Using the forum thread on taking windows around rows in Polars, explain why Polars performed robustly and used memory judiciously with the @jqurious' method. Keep your explanation to one to three sentences.

> Passage provided:
========
Consider the following dataframe:
df = pl.DataFrame({
"letters": ["A", "B", "C", "D", "E", "F", "G", "H"],
"values": ["aa", "bb", "cc", "dd", "ee", "ff", "gg", "hh"]
})
print(df)
shape: (8, 2)
┌─────────┬────────┐
│ letters ┆ values │
│ --- ┆ --- │
│ str ┆ str │
╞═════════╪════════╡
│ A ┆ aa │
│ B ┆ bb │
│ C ┆ cc │
│ D ┆ dd │
│ E ┆ ee │
│ F ┆ ff │
│ G ┆ gg │
│ H ┆ hh │
└─────────┴────────┘
How do I take a window of size +/- N around any row that satisfies a given condition? For example, the condition is pl.col("letters").contains("D|F")
and N = 2
. Then, the output should be:
┌─────────┬────────────────────────────────┐
│ letters ┆ output │
│ --- ┆ --- │
│ str ┆ list[str] │
╞═════════╪════════════════════════════════╡
│ D ┆ ["bb", "cc", "dd", "ee", "ff"] │
│ F ┆ ["dd", "ee", "ff", "gg", "hh"] │
└─────────┴────────────────────────────────┘
Note that the windows are overlapping in this case (the F
window also contains dd
and the D
windows also contains ff
). Also, note that N = 2 for the sake of simplicity here but, in reality, it'll be larger (~10 - 20). And the dataset is relatively large so I'd like to do this as efficiently as possible without exploding memory usage.
EDIT: To make the ask more explicit, here's the query in DuckDB's SQL syntax that gives the right answer (and I'd like to know how to translate it to Polars):
df_table = df.to_arrow()
con = duckdb.connect()
query = """
SELECT
letters,
list(values) OVER (
ROWS BETWEEN 2 PRECEDING
AND 2 FOLLOWING
) as combined
FROM df_table
QUALIFY letters in ('D', 'F')
"""
print(pl.from_arrow(con.execute(query).arrow()))
shape: (2, 2)
┌─────────┬────────────────────────┐
│ letters ┆ combined │
│ --- ┆ --- │
│ str ┆ list[str] │
╞═════════╪════════════════════════╡
│ D ┆ ["bb", "cc", ... "ff"] │
│ F ┆ ["dd", "ee", ... "hh"] │
└─────────┴────────────────────────┘
I ran the suggested solutions in a Jupyter notebook on one of Amazon's ml.c5.xlarge
machines. While the notebook was running, I also kept htop
open in a terminal to observe CPU and memory use. The dataset had 12M+ rows.
I ran both solutions via both the eager and lazy APIs. For good measure, I also tried using a simple Python for loop to extract the slices after identifying the rows of interest and also DuckDB.
Polars had really robust performance and judicious memory use (with the @jqurious' method) because of the clever, no-copy implementation of .shift()
. Surprisingly, a well-thought out Python for loop did just as well. DuckDB had performed rather poorly in both speed and memory use.
========
> Input data:
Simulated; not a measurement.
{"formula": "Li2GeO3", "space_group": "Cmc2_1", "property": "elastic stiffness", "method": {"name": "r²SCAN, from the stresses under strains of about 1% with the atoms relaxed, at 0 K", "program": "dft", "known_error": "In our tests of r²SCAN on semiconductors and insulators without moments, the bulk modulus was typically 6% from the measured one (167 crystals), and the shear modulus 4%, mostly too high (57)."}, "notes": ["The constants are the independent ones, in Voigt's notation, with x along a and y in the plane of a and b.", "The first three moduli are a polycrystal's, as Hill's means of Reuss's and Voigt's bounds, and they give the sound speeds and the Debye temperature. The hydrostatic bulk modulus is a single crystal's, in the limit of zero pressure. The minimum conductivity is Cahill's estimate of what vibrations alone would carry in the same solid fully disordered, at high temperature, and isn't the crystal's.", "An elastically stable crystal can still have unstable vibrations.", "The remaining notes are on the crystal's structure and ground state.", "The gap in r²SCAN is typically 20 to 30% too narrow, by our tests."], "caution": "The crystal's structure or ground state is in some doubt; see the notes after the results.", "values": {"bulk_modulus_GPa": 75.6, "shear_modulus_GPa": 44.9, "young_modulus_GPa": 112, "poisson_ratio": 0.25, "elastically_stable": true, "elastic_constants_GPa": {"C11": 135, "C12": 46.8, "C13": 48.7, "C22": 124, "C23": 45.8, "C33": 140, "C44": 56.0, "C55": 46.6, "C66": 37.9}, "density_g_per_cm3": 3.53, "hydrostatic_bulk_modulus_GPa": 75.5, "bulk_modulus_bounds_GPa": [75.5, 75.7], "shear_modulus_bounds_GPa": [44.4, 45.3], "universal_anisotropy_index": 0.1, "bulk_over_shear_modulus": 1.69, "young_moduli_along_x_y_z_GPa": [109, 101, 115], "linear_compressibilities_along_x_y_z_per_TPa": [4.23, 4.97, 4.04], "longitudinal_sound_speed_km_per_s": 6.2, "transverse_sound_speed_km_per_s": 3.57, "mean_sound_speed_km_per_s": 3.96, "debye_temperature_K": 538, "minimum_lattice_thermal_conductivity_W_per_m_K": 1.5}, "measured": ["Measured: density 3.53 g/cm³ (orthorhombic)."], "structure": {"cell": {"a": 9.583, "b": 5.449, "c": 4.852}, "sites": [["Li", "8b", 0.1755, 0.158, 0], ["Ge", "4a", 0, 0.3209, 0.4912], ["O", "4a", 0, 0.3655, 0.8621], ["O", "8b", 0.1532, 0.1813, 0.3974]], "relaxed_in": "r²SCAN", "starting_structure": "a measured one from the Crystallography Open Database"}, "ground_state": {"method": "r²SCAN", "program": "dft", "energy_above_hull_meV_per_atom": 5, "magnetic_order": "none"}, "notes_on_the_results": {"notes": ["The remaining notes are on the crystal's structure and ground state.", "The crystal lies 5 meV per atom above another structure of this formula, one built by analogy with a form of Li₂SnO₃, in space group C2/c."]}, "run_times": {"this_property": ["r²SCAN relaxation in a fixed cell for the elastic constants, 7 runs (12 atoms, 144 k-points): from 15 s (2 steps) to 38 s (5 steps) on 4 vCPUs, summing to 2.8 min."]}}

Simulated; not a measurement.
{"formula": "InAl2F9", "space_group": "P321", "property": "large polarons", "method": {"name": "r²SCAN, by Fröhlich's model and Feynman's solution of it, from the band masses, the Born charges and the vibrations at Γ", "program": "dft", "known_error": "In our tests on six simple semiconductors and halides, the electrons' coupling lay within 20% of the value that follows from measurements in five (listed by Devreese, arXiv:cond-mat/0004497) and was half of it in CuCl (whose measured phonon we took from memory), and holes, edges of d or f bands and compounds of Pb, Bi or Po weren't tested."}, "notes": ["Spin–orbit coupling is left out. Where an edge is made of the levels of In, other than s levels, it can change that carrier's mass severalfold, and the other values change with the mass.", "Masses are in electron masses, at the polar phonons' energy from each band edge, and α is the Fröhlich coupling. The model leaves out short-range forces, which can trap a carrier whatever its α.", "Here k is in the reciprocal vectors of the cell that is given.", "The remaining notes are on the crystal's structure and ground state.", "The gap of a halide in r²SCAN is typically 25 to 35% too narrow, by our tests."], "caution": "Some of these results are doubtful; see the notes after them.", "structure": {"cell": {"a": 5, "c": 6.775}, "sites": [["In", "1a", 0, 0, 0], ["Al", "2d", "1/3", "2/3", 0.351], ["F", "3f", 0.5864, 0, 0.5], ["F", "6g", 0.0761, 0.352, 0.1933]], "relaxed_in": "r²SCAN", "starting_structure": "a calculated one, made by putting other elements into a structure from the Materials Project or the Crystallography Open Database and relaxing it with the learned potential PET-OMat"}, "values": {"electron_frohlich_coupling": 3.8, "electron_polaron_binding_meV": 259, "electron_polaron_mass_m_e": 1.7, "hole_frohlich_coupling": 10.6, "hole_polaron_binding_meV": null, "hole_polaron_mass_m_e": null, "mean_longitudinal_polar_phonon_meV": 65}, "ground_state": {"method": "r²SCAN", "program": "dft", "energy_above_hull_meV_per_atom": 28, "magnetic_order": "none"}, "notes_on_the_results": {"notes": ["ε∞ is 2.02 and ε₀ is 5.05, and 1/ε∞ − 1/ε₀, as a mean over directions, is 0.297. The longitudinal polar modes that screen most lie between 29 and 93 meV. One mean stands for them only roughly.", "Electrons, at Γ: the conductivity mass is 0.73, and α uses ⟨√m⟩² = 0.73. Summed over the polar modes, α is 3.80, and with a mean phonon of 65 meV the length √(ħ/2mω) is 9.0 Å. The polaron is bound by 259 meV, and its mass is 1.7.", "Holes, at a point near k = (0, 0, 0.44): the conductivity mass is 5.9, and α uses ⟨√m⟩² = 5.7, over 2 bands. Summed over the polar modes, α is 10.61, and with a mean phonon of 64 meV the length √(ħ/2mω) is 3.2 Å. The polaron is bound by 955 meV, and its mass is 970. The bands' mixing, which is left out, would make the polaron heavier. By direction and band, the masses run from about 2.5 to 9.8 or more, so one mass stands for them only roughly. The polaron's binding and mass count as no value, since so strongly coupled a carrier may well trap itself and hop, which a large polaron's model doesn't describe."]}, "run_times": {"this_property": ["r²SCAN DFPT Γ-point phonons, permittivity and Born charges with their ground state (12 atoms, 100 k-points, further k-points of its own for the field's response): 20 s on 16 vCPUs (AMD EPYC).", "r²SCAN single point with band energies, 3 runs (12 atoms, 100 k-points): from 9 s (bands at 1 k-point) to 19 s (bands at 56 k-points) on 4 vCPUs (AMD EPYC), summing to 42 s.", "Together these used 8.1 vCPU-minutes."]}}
========
> Answer to this problem:
Polars had robust performance and judicious memory use with that method because the implementation of .shift() is clever and makes no copies.